One of the first things you will need to do when first moving to a different country seems fairly basic but can be daunting in a completely new culture. What I'm talking about is simply going out and buying groceries. It's inevitable and in my opinion is a really fun experience, but can also be frustrating as well. In your own country you can go on auto-pilot and make your way throughout the store without much thought. In another country not only do you have to deal with the language differences, but you are also presented with a lot of different items that you never even knew existed. Again, this can be fun but can make the experience a bit more difficult. To aide and help improve this potentially intimidating scenario, here are a few things that will help you to be more prepared.

1. One of the main differences you'll find is that you need to bring your own grocery bags, or be prepared to pay for a plastic one if you forgot to bring them with you. There are many different options for bags and here are some of the more popular ones:

The German Shopping Basket

These range from very basic woven baskets to intricate fabrics with pockets and all sorts of stuff.
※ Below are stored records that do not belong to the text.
DFT results

YbPt<sub>2</sub> (Fd-3m) was studied in r2SCAN-L, where its formation enthalpy equals -1.17 eV atom⁻¹.

Within DFT (LDA), HfSnPt<sub>2</sub>Se<sub>8</sub> (P2/m) (remark: doubtful: it includes the strain energy of another functional's geometry) is found to have a formation enthalpy of -0.56 eV atom⁻¹.

NiCo<sub>2</sub>CuAl<sub>4</sub> (R-3m) was studied in LAK (remark: doubtful: it includes the strain energy of another functional's geometry), where its formation enthalpy equals -0.36 eV atom⁻¹.

Within DFT-HSE06, Cu<sub>6</sub>AgAuZn<sub>4</sub> (I4/mmm) (remark: doubtful: it includes the strain energy of another functional's geometry) is found to have a formation enthalpy of -0.08 eV atom⁻¹.

Within DFT-r2SCAN, Pt<sub>5</sub>Cu<sub>7</sub> (Cm) (remark: doubtful: it includes the strain energy of another functional's geometry) is found to have a formation enthalpy of -0.12 eV atom⁻¹.

HfZr<sub>2</sub>PdNi<sub>3</sub>As<sub>4</sub> (Pm) was studied in DFT (LDA) (remark: doubtful: it includes the strain energy of another functional's geometry), where its formation enthalpy equals -0.80 eV atom⁻¹.

TaTiIr<sub>10</sub> (Pmmm) was studied in DFT (LDA) (remark: doubtful: it includes the strain energy of another functional's geometry), where its formation enthalpy equals -0.41 eV atom⁻¹.

Within DFT-r2SCAN, SrNbB4 (P6/mmm) is found to have a formation enthalpy of -0.43 eV atom⁻¹.

Within MS0, ordered Sn<sub>0.8</sub>Ge<sub>0.2</sub>Te (I4) (remark: doubtful: it includes the strain energy of another functional's geometry) is found to have a formation enthalpy of -0.20 eV atom⁻¹.

Within PET-OMAD-S (machine-learned potential), V<sub>5</sub>AlC<sub>2</sub> (P-6m2) is found to have a formation enthalpy of -0.43 eV atom⁻¹.

Hf<sub>2</sub>Ti<sub>4</sub>NiSb (Pm) was studied in DFT-PBEsol, where its formation enthalpy equals -0.25 eV atom⁻¹.

thortveitite (scandium disilicate) was studied in MS2 (remark: doubtful: it includes the strain energy of another functional's geometry), where its formation enthalpy equals -3.34 eV atom⁻¹.

Within SOGGA, LaFe12 (I4/mmm) (remark: doubtful: it includes the strain energy of another functional's geometry) is found to have a formation enthalpy of 0.14 eV atom⁻¹.

NbWIrCu (Pmm2) was studied in WC (remark: doubtful: it includes the strain energy of another functional's geometry), where its formation enthalpy equals -0.12 eV atom⁻¹.

Within DFT-PBEsol, Ir2Ni4Sn2C (P4/mmm) is found to have a formation enthalpy of -0.08 eV atom⁻¹.

Cs<sub>2</sub>NaVClF<sub>5</sub> (I4mm) was studied in DFT-PBEsol, where its formation enthalpy equals -2.65 eV atom⁻¹.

The Shopping Tote or Roller Bag

Although this isn't ideal when rolling down cobblestone streets, I have to admit that I have been wanting one of these lately. I must be officially turning in a German.

Here are some other things you can do to be prepared:

2. Bring change if you want a shopping cart. Shopping carts require a one Euro deposit generally, and then when you return your cart you get your money back.

3. Weigh your produce! Fruits and veggies in most stores need to be weighed before they're bagged.

4. Batteries and plastic bottles are returned at the grocery store....and the gas station, and other stores as well. There are bottle machines to return your plastic bottles and you get money back for them. Not all bottles can be returned, but most of them can.

5. As an expat, it's a good idea to either have your iphone handy or be sure to translate your grocery list before you leave. This goes especially for things like spices and items that you might have a hard time discerning from one another.

And as always, German grocery stores are closed on Sundays so make sure you get your shopping done on Saturday!